Here they are: the 2014 predictions literally everyone hasn’t been waiting for. Please return regularly to check my progress and coincidentally bump the readership stats on my blog to make me feel better.


  1. In the referendum on independence, Scotland votes No.
  2. Brazil grants asylum to Edward Snowden.
  3. The Lib Dems replace Nick Clegg as leader.
  4. UKIP wins more MEPs in the European Parliamentary Elections than the Conservatives, Labour and Lib Dems.
  5. An iconic building or monument is damaged in a freak/climate change weather event.
  6. Paul Dacre leaves his position as chief bigot/editor at the Daily Mail.
  7. More than 50% of Daily Express front page main headlines are about the weather.

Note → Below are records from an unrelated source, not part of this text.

Tl -0.084 2.373 27.93
Tl -2.269 6.338 28.046
Tl 2.164 6.369 27.954
Tl 4.974 1.717 28.084
Li -0.045 7.749 29.018
Tl 2.265 0.577 29.192
Tl 7.636 0.557 29.29
Tl 5.037 4.761 29.652
Tl -0.021 4.874 29.671
Li 5.023 1.651 30.838
Li 0.003 1.853 30.79
Li 2.515 6.247 30.774
Li -2.379 6.277 30.836
Tl 2.591 3.291 31.236
Tl 7.389 3.321 31.335
Tl 5.044 7.567 31.347
Tl 0.064 7.553 31.736
Li 2.469 0.429 32.445
Li 7.524 0.443 32.441
Li -0.036 4.665 32.556
Li 4.946 4.75 32.583
Tl -0.104 1.902 33.576
Tl 4.88 1.902 33.576
Tl -2.596 6.218 33.576
Tl 2.388 6.218 33.576
Li 2.386 3.342 34.476
Li 7.37 3.342 34.476
Li -0.105 7.658 34.476
Li 4.878 7.658 34.476
Tl 2.386 0.463 35.497
Tl 7.37 0.463 35.497
Tl -0.105 4.779 35.497
Tl 4.878 4.779 35.497
Li -0.1 1.903 36.552
Li 4.883 1.903 36.552
Li -2.592 6.218 36.552
Li 2.392 6.218 36.552
Tl 2.39 3.34 37.411
Tl 7.374 3.34 37.411
Tl -0.101 7.656 37.411
Tl 4.882 7.656 37.411
Li 2.386 0.464 38.278
Li 7.369 0.464 38.278
Li -0.106 4.78 38.278
Li 4.877 4.78 38.278

The strained slab of Pm-3m LiTl(111) alone (24 Li and 24 Tl atoms), relaxed in r2SCAN+rVV10:
48
Lattice="9.9668 0 0 -4.9834 8.6315 0 0 0 24" pbc="T T F"
Tl 0.048 1.816 6.81
Tl 5.036 1.812 6.801
Tl -2.443 6.133 6.802
Tl 2.545 6.138 6.805
Li 2.502 3.279 7.575
Li 7.484 3.28 7.589
Li 0.01 7.592 7.614
Li 4.995 7.596 7.59
Tl 2.52 0.392 8.379
Tl 7.502 0.392 8.384
Tl 0.027 4.707 8.378
Tl 5.009 4.704 8.383
Li 0.035 1.827 9.715
Li 5.019 1.82 9.709
Li -2.452 6.144 9.709
Li 2.523 6.146 9.711
Tl 2.509 3.278 10.45
Tl 7.486 3.279 10.46
Tl 0.013 7.591 10.478
Tl 4.999 7.59 10.46
Li 2.495 0.407 11.495
Li 7.483 0.405 11.496
Li 0.007 4.715 11.495
Li 4.987 4.72 11.496
Tl -0.004 1.842 12.543
Tl 4.979 1.842 12.543
Tl -2.496 6.157 12.543
Tl 2.488 6.157 12.543
Li 2.486 3.281 13.443
Li 7.47 3.281 13.443
Li -0.006 7.597 13.443
Li 4.978 7.597 13.443
Tl 2.486 0.403 14.464
Tl 7.469 0.403 14.464
Tl -0.006 4.718 14.464
Tl 4.978 4.718 14.464
Li 0 1.842 15.519
Li 4.983 1.842 15.519
Li -2.492 6.157 15.519
Li 2.491 6.157 15.519
Tl 2.49 3.28 16.378
Tl 7.474 3.28 16.378
Tl -0.001 7.595 16.378
Tl 4.982 7.595 16.378
Li 2.485 0.403 17.245
Li 7.469 0.403 17.245
Li -0.006 4.719 17.245
Li 4.977 4.719 17.245

Zr 3.177 30.098 20.24
B 3.177 24.455 20.361
B 1.588 28.109 20.631
Sc 1.588 22.66 20.884
Pb 3.177 19.678 21.276
B 3.177 27.719 21.325
Zr 1.588 25.965 21.718

A (10-14) slab (80 B, 8 Pb, 16 Sc and 28 Zr atoms), relaxed in r2SCAN with the first 82 atoms held:
132
Lattice="3.1769 0 0 0 45.2101 0 0 0 30.1149" pbc="T T F"
B 1.588 7.456 11.912
B 0 11.118 11.886
B 1.588 0.156 11.971
B 0 41.705 11.998
B 1.588 30.742 12.083
B 0 34.406 12.057
Sc 1.588 16.422 12.272
Sc 0 5.527 12.374
Zr 0 28.806 12.543
Zr 1.588 39.766 12.457
B 1.588 3.605 12.837
B 1.588 10.897 12.776
B 0 14.575 12.753
B 1.588 34.183 12.947
B 0 37.81 12.912
B 0 45.143 12.861
B 1.588 26.841 12.995
Zr 0 8.965 13.237
Zr 1.588 43.201 13.319
Zr 0 32.227 13.401
B 1.588 14.359 13.645
B 0 3.382 13.726
B 1.588 7.009 13.691
Pb 0 18.775 13.808
B 1.588 37.587 13.801
B 0 41.259 13.777
B 0 26.609 13.883
B 1.588 30.297 13.863
Zr 0 12.386 14.095
Zr 1.588 1.426 14.181
Sc 0 35.664 14.264
Sc 1.588 24.77 14.367
B 0 6.786 14.581
B 1.588 10.448 14.554
Pb 0 21.97 14.609
B 0 44.697 14.64
B 1.588 33.737 14.726
B 1.588 41.036 14.667
B 0 30.072 14.752
Sc 0 15.752 14.94
Sc 1.588 4.858 15.042
Zr 0 39.097 15.126
Zr 1.588 28.137 15.212
B 0 10.227 15.444
B 1.588 13.905 15.422
B 0 2.935 15.505
B 1.588 44.473 15.529
B 0 33.513 15.615
B 1.588 37.141 15.58
B 0 26.171 15.664
Zr 1.588 8.296 15.905
Zr 0 42.531 15.988
Zr 1.588 31.557 16.07
B 0 13.69 16.313
B 1.588 2.712 16.395
B 0 6.339 16.36
B 1.588 40.589 16.446
Pb 1.588 18.106 16.476
B 0 29.627 16.531
B 0 36.917 16.47
B 1.588 25.94 16.551
Zr 0 0.756 16.85
Zr 1.588 11.716 16.764
Sc 1.588 34.995 16.933
Sc 0 24.1 17.035
B 1.588 6.116 17.249
B 0 9.779 17.223
Pb 1.588 21.3 17.278
B 0 40.366 17.335
B 1.588 44.027 17.308
B 1.588 29.402 17.42
B 0 33.067 17.394
Sc 1.588 15.082 17.608
Sc 0 4.188 17.711
Zr 1.588 38.427 17.794
Zr 0 27.467 17.88
B 1.588 9.557 18.113
B 0 13.235 18.09
B 0 36.471 18.249
B 0 43.804 18.198
B 1.588 25.501 18.332
B 1.588 32.843 18.284
B 1.588 4.807 7.891
B 0 4.691 8.334
Zr 1.588 2.624 8.872
B 0 0.891 9.441
B 1.588 11.637 9.532
Sc 1.588 6.224 9.773
B 0 11.492 10.017
B 1.588 0.567 10.168
B 0 4.247 10.173
B 1.588 15.148 10.407
Zr 1.588 9.557 10.61
B 1.588 38.32 10.595
Zr 0 43.823 10.671
Zr 1.588 32.816 10.816
B 0 15.041 10.909
B 1.588 4.022 11.047
B 0 7.653 11.076
B 0 38.219 11.062
B 1.588 42.046 11.224
B 0 31.087 11.307
Zr 1.588 13.04 11.408
Zr 0 2.097 11.559
Sc 1.588 36.227 11.622
Zr 0 7.675 18.549
Zr 1.588 41.902 18.654
Zr 0 30.815 18.77
B 1.588 13.015 18.949
B 1.588 5.687 19.1
B 1.588 36.294 19.102
B 0 25.252 19.213
B 0 39.929 19.17
Zr 0 11.069 19.333
B 1.588 28.889 19.258
Pb 0 17.374 19.494
B 0 5.574 19.575
Sc 0 34.435 19.568
Sc 1.588 23.346 19.678
B 1.588 39.578 19.912
B 0 28.547 20.009
B 1.588 32.431 20.129
Sc 0 14.286 20.328
Pb 0 20.558 20.384
Zr 0 37.838 20.386
Zr 1.588 26.784 20.553
B 0 32.334 20.591
B 0 24.801 20.968
B 1.588 24.501 21.704
Pb 1.588 16.502 22.237
Sc 0 23.061 22.617
Pb 1.588 20.032 23.165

  1. Brazil win the World Cup. England don’t qualify from the group stage.
  2. Liverpool win the FA Premier League.
  3. Team GB win exactly one medal at the Winter Olympics in Sochi.
  4. Andy Murray loses in the semi-final of the men’s singles at Wimbledon.
  5. Wales win the rugby union Six Nations tournament.
  6. Johnny Brownlee wins the ITU World Triathlon Series.

Science and technology

  1. Steve Ballmer is replaced as CEO of Microsoft by Satya Nadella.
  2. The crew of the International Space Station is evacuated because of orbital debris.
  3. Apple announces a “revolutionary” (in their words) new TV device.
  4. The Nobel prize for physics is won by someone in the field of quantum computing/communication.
  5. Google buys Oculus VR.
  6. Webcam video of a celebrity, obtained covertly by an intelligence agency, leaks on the internet.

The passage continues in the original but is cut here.